Excerpted text:
────

Path of Wisdom, Path of Peace

 dalai2.jpg I've been raised as a Roman Catholic, but over the years I took distance from Roman Church. I've always searched for a deeper meaning of our living, suffering, joy and death. I'm not saying that in Buddhism I found the answers I was looking for, but certainly I like its spirit and the loving acceptance of the human nature, and the sweetness that's in it. I started reading some essays I found in the net, then I bought some books on the subject, I've learned more about Tibet and the chinese invasion, and the Dalai Lama pacific fight to restore freedom in his country. Some years ago I went to a conference held by His Holiness, I've never felt before that kind of inner peace, of warm inside , just listening to this man, to his teachings.

The book: This is a unique book of the Dalai Lama’s thought on how he see himself, Buddhism, the world at war, the meaning of freedom, busy modern life, its challenges and how to master them.
In his inimitable style of humorous simplicity His Holiness looks at everyday problems and puts them in a wider context, making clear their global significance. The book provides an excellent and wide-ranging introduction and overview to the Dalai Lama’s philosophy of life, his thoughts and beliefs, and also gives food for thought on how all of us can live lives of greater wisdom and peace.

────

Complete the following:
(a) For the Path of Wisdom, Path of Peace text above, decide whether each statement agrees with it. Answer yes or no for each, and quote the exact words of the text that decide it.
(i) The writer was raised as a Roman Catholic.
(ii) The writer says that Buddhism gave the answers they had been looking for.
(iii) The writer once attended a conference held by the Dalai Lama.
(b) In the Path of Wisdom, Path of Peace text above, how is the style of His Holiness described?
(c) List every aspect of life for which the writer of the Path of Wisdom, Path of Peace text above says they searched for a deeper meaning.

────

* MgTiO3 [Cc]: ML-r2SCAN K_0 157 GPa
* Sr2MgUO6 [P21/c], substitutional vanadium impurity at the U site: ML-r²SCAN with HSE06 band edges (remark: further charges may be stable) transition level ε(0/−) measured from the VBM 1.39 eV
* Zr2Pd3Au2 [C2/m]: ML-r2SCAN estimated band-gap energy 0.00 eV
* (12-32) MnBaF6 surface [R-3], from the bulk band edges: ML-HSE06 ionization potential (IP) 10.53 eV
* Th2Ir2Hg [Cmmm]: ML-r2SCAN estimated band-gap energy 0.00 eV
* Mg(0001) (P63/mmc)/Ca2GeO4(100) (Pnma) interface: ML-r²SCAN+rVV10 (remark: this method failed a lab check) ideal work of separation 0.63 J m⁻²
* LiMg2Al2PTe4 [P21], (130) surface: ML-r2SCAN ionization potential (IP) 5.68 eV
* amorphous Hf58Si31La11 oxide: ML-r²SCAN with HSE06's shift (remark: a learned potential made the glass; this method failed a lab check) estimated E_Tauc 5.83 eV
* (201) KNaPrTaO5 surface [P4/nmm], from the bulk band edges: ML-r2SCAN (remark: 4f levels left out) ionization potential (IP) 4.86 eV
* LaPTe [P-4n2], P and Te on each other's sites, charge: 0: ML-r²SCAN+rVV10 energy required to interchange two atoms on nearby lattice sites 0.92 eV
* bilayer TaRhTe4: ML-r²SCAN+rVV10 (remark: this method failed a lab check) W_sep 0.356 J m⁻²
* YCu5/Si(111), with interfacial Ag: ML-r2SCAN interfacial energy per unit area (γ_int) 0.44 J m⁻²
* Tl2FeNpO6 [C2/m]: ML-r²SCAN+U E_form -1.88 eV per atom
* IrAl3 [C2/m]: ML-r2SCAN electron-phonon resistivity at 300 K 37.3 μΩ cm
* In(101) on LiCl(110) (rock salt structure): ML-r²SCAN+rVV10 (remark: this method failed a lab check) ideal work of separation 0.30 J m⁻²
* (113) Gd6Be2ZnTe12 surface [P4/nmm]: ML-r2SCAN vacuum work function 4.60 eV
* Sr2NbMoO6 [I4/m]: ML-HSE06 ε_inf 5.70
* CaY2AlO5Cl [P4/nmm]: ML-HSE06 estimated band-gap energy 5.11 eV
* Y3Mg8TiSe9N3 [P-3m1]: ML-r2SCAN K_0 80 GPa
* MgInSbTe [R3m], substitutional C impurity at the Sb site: ML-HSE06 (remark: further charges may be stable) transition level ε(0/−) measured from the VBM 0.03 eV
* Be4B/InP(110): ML-r²SCAN with HSE06 band edges (remark: this method failed a lab check) n-SBH 0.02 eV
* Ca3Ti2O7(110) (Cmc21)/Lu2O3(100) (Ia-3) heterojunction: ML-r²SCAN+rVV10 with HSE06 band edges valence-band offset (Ca3Ti2O7 minus Lu2O3) -0.11 eV
* amorphous La16.5Al11.3Si7.1Ta2.6O62.5: ML-HSE06 (remark: a learned potential made the glass) estimated electronic band gap taking tail states into account 5.46 eV
* film of MoSi2(001) (I4/mmm) on CuAlTe2(110) (I-42d): ML-r²SCAN+rVV10 with HSE06 band edges (remark: this method failed a lab check) n-SBH 1.37 eV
Crystal; Symmetry; System; Functional; Remark; Result
Si2As2Te5; I-42m; -; ML-r²SCAN+rVV10 shifted to the HSE06 gap; -; zero-frequency electronic refractive index 4.93
ordered Ga0.25Al0.75Sb; P-43m; Mg_Ga; ML-hybrid DFT (HSE06); further charges may be stable; trap depth Ec − Et (-/0) 1.10 eV
YMgRhPt; F-43m; -; ML-DFT (r2SCAN); -; R_min at the reflectivity dip 38.3 %
RbSn(C2O4)F; Cc; -; ML-r²SCAN+rVV10; -; phonon contribution to the Helmholtz free energy (T = 1000 K) -238 meV per atom
Mg2Pd9Sb; P4/mmm; -; ML-DFT (r2SCAN); -; ωp,min 3.36 eV
Al3ZnGe3O10; P-31m; -; ML-DFT (r2SCAN); -; phonon contribution to the Helmholtz free energy (T = 200 K) 73.2 meV per atom
Sc2ZnSi3; C2/c; -; ML-DFT (r2SCAN); -; reflectance at a wavelength of 450 nm 52.5 %
ScH2I3; P63/mmc; -; ML-r²SCAN + SOC; -; band gap Eg including spin-orbit coupling (r2SCAN) 1.14 eV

A fitted model's guesses:

When an In₀.₇₅Al₀.₂₅As/Al₀.₂₅In₀.₇₅As₀.₁₂₅Sb₀.₈₇₅ heterostructure on a (001) InAs₀.₈₇₅Sb₀.₁₂₅ substrate is calculated with ML-HSE06 + spin-orbit coupling (remark: this method failed a lab check), the CBO (Al₀.₂₅In₀.₇₅As₀.₁₂₅Sb₀.₈₇₅ relative to In₀.₇₅Al₀.₂₅As) is 0.59 eV.

We ran ML-r²SCAN on amorphous Mg37As34La29 oxynitride with 20% N (remark: a learned potential made the glass) and found that its per-atom formation energy is -2.49 eV atom⁻¹.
A fitted model's guesses for known or invented materials (not first-principles results).

[ML-DFT-r2SCAN] S9Sr3Ta24W2 [P1, #1]: plasma frequency = 1.88 eV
Within ML-r2SCAN+rVV10 with HSE06 band edges, S on the Cd site in ordered Zn0.25Cd0.75S (space group P-43m, no. 215) (remark: further charges may be stable) is found to have a transition level above valence band (+1/0) of 0.78 eV.
Li at an interstitial site in N2O6W (space group P21/c, no. 14) was studied in ML-r2SCAN+rVV10 with HSE06 band edges (remark: further charges may be stable), where its transition level above valence band (+1/0) equals 2.70 eV.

Q: What does ML-r2SCAN+rVV10 give for Fm-3m Pt(100) on Fd-3m LiGa(111)?
A: The contact potential difference is 2.7 eV.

A fitted model's guesses for materials that may not exist.

ML-DFT-r2SCAN run on tetragonal AuBe₁₂ (I4/mmm, tetragonal) finished: worst-axis resistivity scaling figure of merit ρ_0 × λ = 21 ×10⁻¹⁶ Ω m²
ML-r²SCAN+rVV10 run on B2 SmRh(111) with an orthorhombic Cu₂SnTe₃(010) overlayer finished: contact potential = 0.9 eV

Estimates, from a fitted model

# ML-estimated Debye temperature [kelvin]; ML-estimated formation enthalpy [eV atom⁻¹]; ML-estimated bulk modulus B [GPa]; ML-estimated linear thermal expansion coefficient [10⁻⁶/K]
SnTePbS: 170 -0.41 37.9 18.0
YTlSiSe₄: 180 -1.13 30.2 14.1
Dy₄TaCa: 168 0.04 40.2 11.4
Cs0.08K0.92Ni2Se2: 199 -0.63 37.6 29.0
Cu₀.₀₃Nb₀.₉₅Ta₀.₀₅S₂: 297 -1.19 58 10.7
LiCdAl: 330 -0.13 49.3 24.1
Co₀.₁Ni₀.₉B₃: 819 -0.16 230 8.3
GaGePd₂: 245 -0.55 138 15.6
SrAs₀.₀₂V₀.₉₈O₂.₉₃: 577 -2.96 181 10.9
CeB₂Pt₂N: 333 -0.90 200 8.9
NaLaP₂Se₆: 191 -0.95 32.9 17.7
Co₂.₃₃MnGa₀.₆₇: 390 -0.21 155 11.7
Ru₃LaP (space group P4/nmm): 285 -0.60 162 8.9
Sr3Sb4Se9: 196 -0.99 34.3 16.9
Zr5.95Cr0.85Se0.022Te2.178: 288 -0.63 112 10.1
W₄LaLi₅O₁₆: 369 -2.51 79 13.7
NiZr₃MgLi₁₂Ge₇: 396 -0.52 60 18.4
Al₀.₉Ge₀.₁Fe: 549 -0.30 165 13.7
TeFe₂Sb₂: 281 -0.13 72 15.2
Pd₈Sn₁₀Ag₅Zn: 212 -0.39 101 16.8
SrRu2Ta10: 258 -0.09 178 6.8
Rh₁₃Ir₆Cs₄: 233 0.03 116 11.5
Ba₀.₈₉Ir₄P₁₁.₂₅As₀.₇₅ (space group Im3̄): 401 -0.74 165 7.0
Co₁.₁Pt₀.₉: 332 -0.11 230 13.2
EuNi₁.₅Pd₀.₅P₄: 341 -0.75 107 11.6
Ir₃Pb₂Nd: 226 -0.31 144 9.5
HfAsS: 344 -1.31 122 9.8
Ni₀.₆₄₈Co₀.₄₃₂Ge: 385 -0.28 154 13.1
SnMgAs₂: 265 -0.37 54 4.8
K4Ge0.54Sn8.46: 172 -0.26 21.9 27.2
PtBiAgS₄: 194 -0.32 58 11.4
Ti₅SiB₂: 653 -0.72 159 9.0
Approximate values from a learned model for known or invented materials (not simulated directly).

Crystal & Space group & Case & Method & Remark & Result \\
\hline
MoZnO$_3$ & R3c & - & ML-r²SCAN, quasi-harmonic to first order & - & average linear CTE at room temperature (r2SCAN) 6.9 ppm/K \\
Sc3Ti6GeN8 & P-3m1 & - & ML-r2SCAN & - & estimated E$_{gap}$ 0.00 eV \\
cubic MgSe$_2$(100) deposited on cubic ScSe(100) & - & - & ML-r²SCAN+rVV10 & this method failed a lab check & work of separation per unit area 1.34 J m-2 \\
Zn$_2$MgO$_3$ & Cmc2$_1$ & - & ML-r2SCAN & - & E$_f$ -2.06 eV atom⁻¹ \\
PdCuSbS$_3$ & P2$_1$2$_1$2$_1$ & - & ML-r2SCAN & - & ε$_∞$ (r2SCAN) 16.7 \\
CuBa$_2$O$_2$F & R-3m & neutral vacancy on the fluorine sublattice, F-rich limit & ML-r2SCAN & - & formation energy E$_f$ 6.37 eV \\
Ti4Cr4Si2P & Cc & - & ML-r2SCAN & - & plasma frequency ω$_p$ 1.81 eV \\
MnIrSi3 & Pbcn & - & ML-r2SCAN & - & B$_0$ 199 GPa \\
hexagonal Nb$_2$AlC(0001) deposited on cubic MgSe(100) & - & - & ML-r²SCAN+rVV10 & this method failed a lab check & work of separation per unit area 1.79 J m-2 \\
ZnSrGe$_3$ & I4mm & - & ML-r2SCAN & - & plasma frequency ω$_p$ 6.24 eV \\
Al$_2$Cs$_2$Sb$_2$O$_7$ & P-3m1 & - & ML-r2SCAN & - & average electron effective mass 0.82 mₑ \\
Zn2SiAs2Se & P-1 & (01-1) surface, from the bulk band edges & ML-r²SCAN+rVV10 & - & ionization energy 5.32 eV \\
CuZn on amorphous ZrO$_2$ & - & - & ML-r2SCAN & a learned potential made the glass & ideal work of separation with unrelaxed surfaces 0.99 J m-2 \\
a-Ge$_{0.41}$Se$_{0.33}$As$_{0.26}$ & - & - & ML-r²SCAN+rVV10 & a learned potential made the glass & gravimetric density 4.82 g/cm^3 \\
SrGeN2 & I-42d & (110) surface & ML-r2SCAN & - & ionization energy 4.00 eV \\
a-Te$_{0.45}$Sb$_{0.31}$Ge$_{0.24}$ & - & - & ML-r²SCAN+D3 & a learned potential made the glass & estimated band gap excluding tail states 0.93 eV \\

────

Exercise solutions:
(a)
(i) Yes: "I've been raised as a Roman Catholic"
(ii) No: "I'm not saying that in Buddhism I found the answers I was looking for"
(iii) Yes: "Some years ago I went to a conference held by His Holiness"

(b) As an inimitable style of humorous simplicity.

(c) Living, suffering, joy, and death.